### Exercise prompt
The entries should be written out again exactly as they read.

### Input material

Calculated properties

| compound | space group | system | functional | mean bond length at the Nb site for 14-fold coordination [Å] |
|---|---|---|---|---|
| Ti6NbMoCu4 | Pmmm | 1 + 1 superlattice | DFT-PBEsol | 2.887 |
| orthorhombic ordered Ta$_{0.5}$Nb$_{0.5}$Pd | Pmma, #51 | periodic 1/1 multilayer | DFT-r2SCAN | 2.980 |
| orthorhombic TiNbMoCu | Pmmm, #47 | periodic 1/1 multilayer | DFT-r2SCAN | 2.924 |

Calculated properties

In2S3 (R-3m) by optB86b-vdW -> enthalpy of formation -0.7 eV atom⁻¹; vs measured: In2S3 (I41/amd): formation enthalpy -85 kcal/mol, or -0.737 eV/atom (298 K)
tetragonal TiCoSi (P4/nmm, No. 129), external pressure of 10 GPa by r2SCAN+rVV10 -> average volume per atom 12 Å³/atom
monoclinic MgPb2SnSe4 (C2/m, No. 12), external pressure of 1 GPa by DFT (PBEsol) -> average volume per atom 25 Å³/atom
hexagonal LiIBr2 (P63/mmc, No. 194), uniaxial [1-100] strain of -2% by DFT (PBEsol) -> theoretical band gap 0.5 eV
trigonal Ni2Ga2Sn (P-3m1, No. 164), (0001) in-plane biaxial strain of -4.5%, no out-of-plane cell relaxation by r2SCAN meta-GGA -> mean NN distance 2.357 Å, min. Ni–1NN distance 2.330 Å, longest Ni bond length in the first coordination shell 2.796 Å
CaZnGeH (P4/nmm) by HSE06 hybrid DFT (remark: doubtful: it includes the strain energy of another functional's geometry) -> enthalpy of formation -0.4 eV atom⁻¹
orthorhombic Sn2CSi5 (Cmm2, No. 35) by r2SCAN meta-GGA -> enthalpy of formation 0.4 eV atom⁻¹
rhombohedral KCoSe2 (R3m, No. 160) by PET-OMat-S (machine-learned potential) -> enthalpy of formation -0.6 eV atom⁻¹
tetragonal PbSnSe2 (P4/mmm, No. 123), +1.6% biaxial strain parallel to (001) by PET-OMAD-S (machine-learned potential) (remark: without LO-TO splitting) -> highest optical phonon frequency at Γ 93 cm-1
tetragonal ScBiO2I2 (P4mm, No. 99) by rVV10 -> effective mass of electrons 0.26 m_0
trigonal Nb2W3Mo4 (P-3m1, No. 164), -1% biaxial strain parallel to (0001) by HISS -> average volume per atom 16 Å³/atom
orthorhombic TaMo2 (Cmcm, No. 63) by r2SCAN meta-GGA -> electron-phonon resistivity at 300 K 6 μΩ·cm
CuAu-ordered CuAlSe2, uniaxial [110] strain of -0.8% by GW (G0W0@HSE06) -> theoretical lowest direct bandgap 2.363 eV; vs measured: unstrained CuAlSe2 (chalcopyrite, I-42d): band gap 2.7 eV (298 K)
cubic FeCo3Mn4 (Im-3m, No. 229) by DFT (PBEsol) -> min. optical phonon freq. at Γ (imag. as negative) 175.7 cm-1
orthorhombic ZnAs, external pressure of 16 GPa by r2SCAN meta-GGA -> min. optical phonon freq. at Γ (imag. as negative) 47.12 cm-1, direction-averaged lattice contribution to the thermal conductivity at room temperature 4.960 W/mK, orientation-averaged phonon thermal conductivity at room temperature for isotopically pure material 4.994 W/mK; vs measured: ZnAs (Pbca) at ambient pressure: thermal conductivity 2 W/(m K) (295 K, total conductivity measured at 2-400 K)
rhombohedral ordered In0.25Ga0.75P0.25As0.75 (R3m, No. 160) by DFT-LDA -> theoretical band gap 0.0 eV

### Problem solution
Calculated properties

| compound | space group | system | functional | mean bond length at the Nb site for 14-fold coordination [Å] |
|---|---|---|---|---|
| Ti6NbMoCu4 | Pmmm | 1 + 1 superlattice | DFT-PBEsol | 2.887 |
| orthorhombic ordered Ta$_{0.5}$Nb$_{0.5}$Pd | Pmma, #51 | periodic 1/1 multilayer | DFT-r2SCAN | 2.980 |
| orthorhombic TiNbMoCu | Pmmm, #47 | periodic 1/1 multilayer | DFT-r2SCAN | 2.924 |

Calculated properties

In2S3 (R-3m) by optB86b-vdW -> enthalpy of formation -0.7 eV atom⁻¹; vs measured: In2S3 (I41/amd): formation enthalpy -85 kcal/mol, or -0.737 eV/atom (298 K)
tetragonal TiCoSi (P4/nmm, No. 129), external pressure of 10 GPa by r2SCAN+rVV10 -> average volume per atom 12 Å³/atom
monoclinic MgPb2SnSe4 (C2/m, No. 12), external pressure of 1 GPa by DFT (PBEsol) -> average volume per atom 25 Å³/atom
hexagonal LiIBr2 (P63/mmc, No. 194), uniaxial [1-100] strain of -2% by DFT (PBEsol) -> theoretical band gap 0.5 eV
trigonal Ni2Ga2Sn (P-3m1, No. 164), (0001) in-plane biaxial strain of -4.5%, no out-of-plane cell relaxation by r2SCAN meta-GGA -> mean NN distance 2.357 Å, min. Ni–1NN distance 2.330 Å, longest Ni bond length in the first coordination shell 2.796 Å
CaZnGeH (P4/nmm) by HSE06 hybrid DFT (remark: doubtful: it includes the strain energy of another functional's geometry) -> enthalpy of formation -0.4 eV atom⁻¹
orthorhombic Sn2CSi5 (Cmm2, No. 35) by r2SCAN meta-GGA -> enthalpy of formation 0.4 eV atom⁻¹
rhombohedral KCoSe2 (R3m, No. 160) by PET-OMat-S (machine-learned potential) -> enthalpy of formation -0.6 eV atom⁻¹
tetragonal PbSnSe2 (P4/mmm, No. 123), +1.6% biaxial strain parallel to (001) by PET-OMAD-S (machine-learned potential) (remark: without LO-TO splitting) -> highest optical phonon frequency at Γ 93 cm-1
tetragonal ScBiO2I2 (P4mm, No. 99) by rVV10 -> effective mass of electrons 0.26 m_0
trigonal Nb2W3Mo4 (P-3m1, No. 164), -1% biaxial strain parallel to (0001) by HISS -> average volume per atom 16 Å³/atom
orthorhombic TaMo2 (Cmcm, No. 63) by r2SCAN meta-GGA -> electron-phonon resistivity at 300 K 6 μΩ·cm
CuAu-ordered CuAlSe2, uniaxial [110] strain of -0.8% by GW (G0W0@HSE06) -> theoretical lowest direct bandgap 2.363 eV; vs measured: unstrained CuAlSe2 (chalcopyrite, I-42d): band gap 2.7 eV (298 K)
cubic FeCo3Mn4 (Im-3m, No. 229) by DFT (PBEsol) -> min. optical phonon freq. at Γ (imag. as negative) 175.7 cm-1
orthorhombic ZnAs, external pressure of 16 GPa by r2SCAN meta-GGA -> min. optical phonon freq. at Γ (imag. as negative) 47.12 cm-1, direction-averaged lattice contribution to the thermal conductivity at room temperature 4.960 W/mK, orientation-averaged phonon thermal conductivity at room temperature for isotopically pure material 4.994 W/mK; vs measured: ZnAs (Pbca) at ambient pressure: thermal conductivity 2 W/(m K) (295 K, total conductivity measured at 2-400 K)
rhombohedral ordered In0.25Ga0.75P0.25As0.75 (R3m, No. 160) by DFT-LDA -> theoretical band gap 0.0 eV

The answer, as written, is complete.